◆ Task requirements ◆
Here is the task for the records below: repeat exactly the lines from the one with "reflectance (550 nm): 40 %" to the one with "trigonal ordered W₀.₅Mo₀.₅SiC₂", both included, and nothing else.
+++
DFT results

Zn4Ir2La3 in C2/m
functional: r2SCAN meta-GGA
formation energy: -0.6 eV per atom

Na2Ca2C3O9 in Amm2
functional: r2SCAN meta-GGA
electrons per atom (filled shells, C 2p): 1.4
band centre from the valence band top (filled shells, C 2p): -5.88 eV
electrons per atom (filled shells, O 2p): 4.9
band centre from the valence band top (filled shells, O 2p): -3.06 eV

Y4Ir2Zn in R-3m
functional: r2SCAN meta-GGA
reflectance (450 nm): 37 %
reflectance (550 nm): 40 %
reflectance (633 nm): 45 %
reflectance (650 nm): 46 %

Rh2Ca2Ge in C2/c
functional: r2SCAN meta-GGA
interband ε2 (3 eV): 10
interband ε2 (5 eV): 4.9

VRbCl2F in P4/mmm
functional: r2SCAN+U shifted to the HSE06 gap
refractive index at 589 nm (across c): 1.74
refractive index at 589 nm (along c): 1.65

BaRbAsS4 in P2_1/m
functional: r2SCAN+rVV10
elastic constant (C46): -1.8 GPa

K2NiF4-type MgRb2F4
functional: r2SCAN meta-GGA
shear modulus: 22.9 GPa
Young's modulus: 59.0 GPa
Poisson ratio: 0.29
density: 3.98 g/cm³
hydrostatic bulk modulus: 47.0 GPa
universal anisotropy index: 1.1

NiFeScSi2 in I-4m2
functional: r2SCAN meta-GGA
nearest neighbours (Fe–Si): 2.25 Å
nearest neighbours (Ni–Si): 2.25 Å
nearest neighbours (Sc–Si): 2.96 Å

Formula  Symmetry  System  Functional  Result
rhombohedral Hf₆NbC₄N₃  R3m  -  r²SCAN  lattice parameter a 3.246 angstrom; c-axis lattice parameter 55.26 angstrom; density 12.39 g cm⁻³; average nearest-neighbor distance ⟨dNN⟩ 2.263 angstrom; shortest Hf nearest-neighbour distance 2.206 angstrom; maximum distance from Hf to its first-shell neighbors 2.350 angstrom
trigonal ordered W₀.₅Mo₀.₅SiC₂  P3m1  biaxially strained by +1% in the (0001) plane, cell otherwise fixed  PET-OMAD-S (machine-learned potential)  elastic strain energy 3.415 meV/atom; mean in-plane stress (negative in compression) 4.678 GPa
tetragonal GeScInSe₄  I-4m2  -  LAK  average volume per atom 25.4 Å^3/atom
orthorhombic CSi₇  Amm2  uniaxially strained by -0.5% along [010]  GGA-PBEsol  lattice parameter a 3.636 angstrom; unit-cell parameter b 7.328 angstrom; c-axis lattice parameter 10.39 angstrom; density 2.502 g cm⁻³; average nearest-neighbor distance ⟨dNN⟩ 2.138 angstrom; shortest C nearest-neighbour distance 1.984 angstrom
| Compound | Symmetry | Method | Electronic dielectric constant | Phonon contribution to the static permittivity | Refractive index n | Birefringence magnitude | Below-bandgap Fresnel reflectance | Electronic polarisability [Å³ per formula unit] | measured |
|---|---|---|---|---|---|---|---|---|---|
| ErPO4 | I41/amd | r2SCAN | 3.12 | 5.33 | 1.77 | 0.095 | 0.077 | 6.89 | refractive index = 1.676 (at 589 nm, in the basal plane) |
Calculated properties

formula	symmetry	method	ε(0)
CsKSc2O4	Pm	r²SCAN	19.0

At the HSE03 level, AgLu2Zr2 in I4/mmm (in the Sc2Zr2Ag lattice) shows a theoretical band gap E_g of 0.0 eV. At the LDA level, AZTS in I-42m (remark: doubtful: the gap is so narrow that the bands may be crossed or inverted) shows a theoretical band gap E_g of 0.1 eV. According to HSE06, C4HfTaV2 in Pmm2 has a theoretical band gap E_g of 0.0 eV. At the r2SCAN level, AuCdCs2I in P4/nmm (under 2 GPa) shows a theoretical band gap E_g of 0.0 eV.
+++
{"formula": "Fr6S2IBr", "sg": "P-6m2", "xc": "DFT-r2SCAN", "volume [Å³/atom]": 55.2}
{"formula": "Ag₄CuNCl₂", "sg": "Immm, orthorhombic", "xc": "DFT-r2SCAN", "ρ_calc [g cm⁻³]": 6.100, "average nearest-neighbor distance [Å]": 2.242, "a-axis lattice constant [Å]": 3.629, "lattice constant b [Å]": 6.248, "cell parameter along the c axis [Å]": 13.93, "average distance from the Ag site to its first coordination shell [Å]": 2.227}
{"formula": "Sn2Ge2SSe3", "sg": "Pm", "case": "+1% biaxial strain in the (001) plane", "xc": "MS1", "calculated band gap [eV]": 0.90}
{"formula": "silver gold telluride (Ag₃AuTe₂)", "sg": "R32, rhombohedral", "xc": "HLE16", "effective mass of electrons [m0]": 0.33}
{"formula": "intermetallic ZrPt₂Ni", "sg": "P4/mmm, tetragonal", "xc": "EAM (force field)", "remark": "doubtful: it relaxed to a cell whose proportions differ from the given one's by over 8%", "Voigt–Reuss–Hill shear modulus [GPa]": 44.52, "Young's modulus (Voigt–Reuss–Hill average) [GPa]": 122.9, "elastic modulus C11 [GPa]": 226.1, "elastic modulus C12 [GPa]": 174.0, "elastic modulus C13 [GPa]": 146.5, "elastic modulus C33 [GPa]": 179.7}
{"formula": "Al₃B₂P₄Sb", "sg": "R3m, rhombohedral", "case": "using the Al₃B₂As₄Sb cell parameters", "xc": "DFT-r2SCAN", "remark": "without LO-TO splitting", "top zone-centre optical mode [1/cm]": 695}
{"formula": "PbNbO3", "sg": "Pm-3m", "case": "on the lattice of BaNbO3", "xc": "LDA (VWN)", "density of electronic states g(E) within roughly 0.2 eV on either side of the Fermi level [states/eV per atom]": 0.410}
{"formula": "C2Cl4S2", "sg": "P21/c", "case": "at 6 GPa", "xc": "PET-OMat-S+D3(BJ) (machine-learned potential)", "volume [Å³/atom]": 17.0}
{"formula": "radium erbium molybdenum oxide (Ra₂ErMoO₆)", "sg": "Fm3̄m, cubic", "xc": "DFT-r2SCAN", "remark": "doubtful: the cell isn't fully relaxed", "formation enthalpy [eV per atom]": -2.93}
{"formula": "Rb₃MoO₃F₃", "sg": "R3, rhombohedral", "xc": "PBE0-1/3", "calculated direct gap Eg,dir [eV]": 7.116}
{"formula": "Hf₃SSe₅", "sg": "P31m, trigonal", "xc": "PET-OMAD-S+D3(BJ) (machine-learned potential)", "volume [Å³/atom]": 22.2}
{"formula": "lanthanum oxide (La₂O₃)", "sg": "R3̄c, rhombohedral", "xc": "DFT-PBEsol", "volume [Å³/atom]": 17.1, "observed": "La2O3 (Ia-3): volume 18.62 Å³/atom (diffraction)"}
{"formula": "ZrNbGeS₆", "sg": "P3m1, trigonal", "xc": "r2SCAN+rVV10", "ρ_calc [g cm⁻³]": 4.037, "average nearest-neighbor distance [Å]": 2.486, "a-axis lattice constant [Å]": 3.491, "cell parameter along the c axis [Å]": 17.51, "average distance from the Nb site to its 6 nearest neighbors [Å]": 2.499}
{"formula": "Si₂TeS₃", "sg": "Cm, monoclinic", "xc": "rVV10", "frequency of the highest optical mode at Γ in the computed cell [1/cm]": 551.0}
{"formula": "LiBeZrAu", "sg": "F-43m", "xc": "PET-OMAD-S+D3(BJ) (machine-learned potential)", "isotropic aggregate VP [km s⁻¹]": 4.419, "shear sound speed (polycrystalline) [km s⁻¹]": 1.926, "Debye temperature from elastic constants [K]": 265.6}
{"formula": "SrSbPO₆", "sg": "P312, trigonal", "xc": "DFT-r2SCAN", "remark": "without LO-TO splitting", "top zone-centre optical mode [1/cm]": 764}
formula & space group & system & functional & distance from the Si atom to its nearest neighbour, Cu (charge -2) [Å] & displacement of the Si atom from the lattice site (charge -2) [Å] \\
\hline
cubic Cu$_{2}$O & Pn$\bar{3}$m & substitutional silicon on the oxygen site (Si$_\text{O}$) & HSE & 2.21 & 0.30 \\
+++
◆ Exercise response ◆
reflectance (550 nm): 40 %
reflectance (633 nm): 45 %
reflectance (650 nm): 46 %

Rh2Ca2Ge in C2/c
functional: r2SCAN meta-GGA
interband ε2 (3 eV): 10
interband ε2 (5 eV): 4.9

VRbCl2F in P4/mmm
functional: r2SCAN+U shifted to the HSE06 gap
refractive index at 589 nm (across c): 1.74
refractive index at 589 nm (along c): 1.65

BaRbAsS4 in P2_1/m
functional: r2SCAN+rVV10
elastic constant (C46): -1.8 GPa

K2NiF4-type MgRb2F4
functional: r2SCAN meta-GGA
shear modulus: 22.9 GPa
Young's modulus: 59.0 GPa
Poisson ratio: 0.29
density: 3.98 g/cm³
hydrostatic bulk modulus: 47.0 GPa
universal anisotropy index: 1.1

NiFeScSi2 in I-4m2
functional: r2SCAN meta-GGA
nearest neighbours (Fe–Si): 2.25 Å
nearest neighbours (Ni–Si): 2.25 Å
nearest neighbours (Sc–Si): 2.96 Å

Formula  Symmetry  System  Functional  Result
rhombohedral Hf₆NbC₄N₃  R3m  -  r²SCAN  lattice parameter a 3.246 angstrom; c-axis lattice parameter 55.26 angstrom; density 12.39 g cm⁻³; average nearest-neighbor distance ⟨dNN⟩ 2.263 angstrom; shortest Hf nearest-neighbour distance 2.206 angstrom; maximum distance from Hf to its first-shell neighbors 2.350 angstrom
trigonal ordered W₀.₅Mo₀.₅SiC₂  P3m1  biaxially strained by +1% in the (0001) plane, cell otherwise fixed  PET-OMAD-S (machine-learned potential)  elastic strain energy 3.415 meV/atom; mean in-plane stress (negative in compression) 4.678 GPa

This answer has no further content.